Theresa May has announced a review of newspapers across the country as part of a bid to improve industry standards and safeguarding democracy.
Speaking in Manchester, the home of one of the country's largest regional newspapers and the birthplace of the Guardian newspaper group, the prime minister warned about the decline of "credible" news in what has been a volatile era for traditional news outlets.
In times where the term "fake news" is often thrown around like confetti, the prime ministers said that the public was "vulnerable to news which is untrustworthy".
She revealed that she wanted a new, sustainable model to allow the traditional press to continue into the future at national, regional and local levels.
Across the country, newspapers have shut down or laid off hundreds of staff. In 2016, the Independent closed its newspaper division to focus solely on an online presence. The Guardian in early 2018 changed from a Berliner-style format to a smaller tabloid design as part of a strategy to improve company finances.
And the smaller regional media up and down the country have either turned from dailies to weeklies, shut their newspaper operations or closed down altogether.
Local newspapers in particular have suffered as larger groups such as Trinity Mirror and Johnston Press have taken over.
Data compiled by the Press Gazette found that in the 18 months to December 2016, 46 regional papers had closed down. The number of local newspapers tumbled by almost 200 over the 11 years from 2005.
Huge force for good
"Good quality journalism provides us with the information and analysis we need to inform our viewpoints and conduct a genuine discussion," the PM said.

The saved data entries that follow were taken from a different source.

DFT results

Crystal	Symmetry	Case	Theory	Remark	Substitution energy [eV]
fcc Ni	-	substitutional zirconium (Zr_Ni), substituted fraction x = 1/27	DFT-PBEsol	-	-0.92
AlGaInP3	Pm, monoclinic	substitutional silicon on the gallium site (Si_Ga) (site 1 of 2), substituted fraction x = 1/4	optPBE-vdW	doubtful	1.44
YbAu2	I4/mmm	Ta substituting for Yb, 1 in 9	DFT-PBEsol	-	1.97
V3Ga2C	P4132	Al substituting for Ga, 1 in 8	DFT-r2SCAN	-	-0.14
Mg2Ge3O8	P63mc, hexagonal	substitutional copper on the magnesium site (Cu_Mg) (4-fold site), substituted fraction x = 1/4	r2SCAN+D3(BJ)-ATM	-	5.34
ZrTaMo2S8	P-6m2	As substituting for S (site 1 of 4), 1 in 32	r2SCAN+D3(BJ)	-	2.69
KO2Cl	Cmcm, orthorhombic	substitutional tellurium on the chlorine site (Te_Cl), substituted fraction x = 1/8	DFT-HSE06	-	-1.47
MoSi2-type Au2Al	I4/mmm	Zn substituting for Al, 1 in 16	AM05	doubtful: it includes the strain energy of another functional's geometry	0.56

{"formula": "FeBeSi", "sg": "I4mm, no. 107", "case": "keeping the BeOsSi lattice", "xc": "r2SCAN0", "calculated min. direct gap [eV]": 2.834}
{"formula": "CH₇N₇O₄", "sg": "Pc, no. 7", "xc": "HISS", "calculated min. direct gap [eV]": 4.595}
{"formula": "H₈NC₃Cl", "sg": "P2₁/c, no. 14", "case": "uniaxially strained by -1.2% along [010]", "xc": "vdW-DF3-opt2", "calculated min. direct gap [eV]": 5.456}
{"formula": "CoRb₃H₆", "sg": "Fm3̄m, no. 225", "xc": "WC", "calculated min. direct gap [eV]": 1.832}
{"formula": "2H-MoTe₂", "sg": "P6₃/mmc, no. 194", "xc": "HSE06", "calculated min. direct gap [eV]": 1.443, "lab value": "smallest direct gap 1.06 eV (spectroscopic ellipsometry)"}
{"formula": "delafossite CuScO2", "sg": "R-3m", "xc": "evGW@r2SCAN", "calculated min. direct gap [eV]": 4.231, "lab value": "optical gap 3.88 eV (3-layer polytype, powder, UV-vis absorption spectra)"}
{"formula": "TaBiBa₂O₆", "sg": "R3̄, no. 148", "case": "uniaxially strained by -0.8% along [112̄0]", "xc": "HSE06@PBE", "remark": "doubtful: the cells may differ in a second way, such as a distortion that only some of them made, so their differences needn't come from the stated change", "calculated min. direct gap [eV]": 3.630, "lab value": "TaBiBa2O6 (R-3): band gap 3.2 eV (film, 40 nm, optical absorption)"}
{"formula": "GaInS₃", "sg": "Cmc2₁, no. 36", "case": "uniaxially strained by -1% along [001]", "xc": "GLLB-SC", "calculated min. direct gap [eV]": 3.428, "lab value": "unstrained GaInS3 (P61): band gap 2.73 eV (imaging spectroscopic ellipsometry)"}
{"formula": "α-Bi2O3", "sg": "P21/c", "case": "-2% uniaxial strain along [100]", "xc": "HSE06", "calculated min. direct gap [eV]": 3.554, "lab value": "unstrained Bi2O3 (β, tetragonal, P-421c): band gap 2.58 eV"}
{"formula": "double perovskite TaAlSr₂O₆", "case": "uniaxially strained by -2% along [110]", "xc": "HSE06", "calculated min. direct gap [eV]": 4.683, "median energy of optical transitions [eV]": 10.74}
{"formula": "tetragonal Zn₃P₂", "case": "(001) biaxial strain, ε = -3%", "xc": "revPBE0", "calculated min. direct gap [eV]": 1.692, "lab value": "unstrained Zn3P2 (P42/nmc): band gap 1.5 eV (300 K, direct)"}
{"formula": "RaSb₂O₆", "sg": "P3̄1m, no. 162", "case": "(0001) biaxial strain, ε = +1.5%", "xc": "r2SCAN", "calculated min. direct gap [eV]": 3.317}
{"formula": "InSb₃S₂Te₄", "sg": "Pm, no. 6", "xc": "r2SCAN+rVV10", "calculated min. direct gap [eV]": 0.770}
{"formula": "AgLiB₂S₄", "sg": "I4̄, no. 82", "case": "strained +2.25% in shear between [110] and [001]", "xc": "BLYP", "calculated min. direct gap [eV]": 2.697}
{"formula": "C₁₀H₁₀F₂CdN₆O₂", "sg": "P1̄, no. 2", "xc": "HSE06+D3(BJ)", "calculated min. direct gap [eV]": 4.309}
{"formula": "Mg3Sn2ZnO6", "sg": "P4mm", "case": "at 3 GPa", "xc": "r2SCAN+D3(BJ)", "calculated min. direct gap [eV]": 1.981}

"It is a huge force for good. But in recent years - especially in local journalism - we've seen falling circulations, a hollowing-out of local newsrooms, and fears for the future sustainability of high-quality journalism."
May highlighted the closures of several papers in the Manchester area alone, such as the Salford Advertiser, the Trafford Advertiser and the Wilmslow Express. She described their loss as "dangerous for our democracy".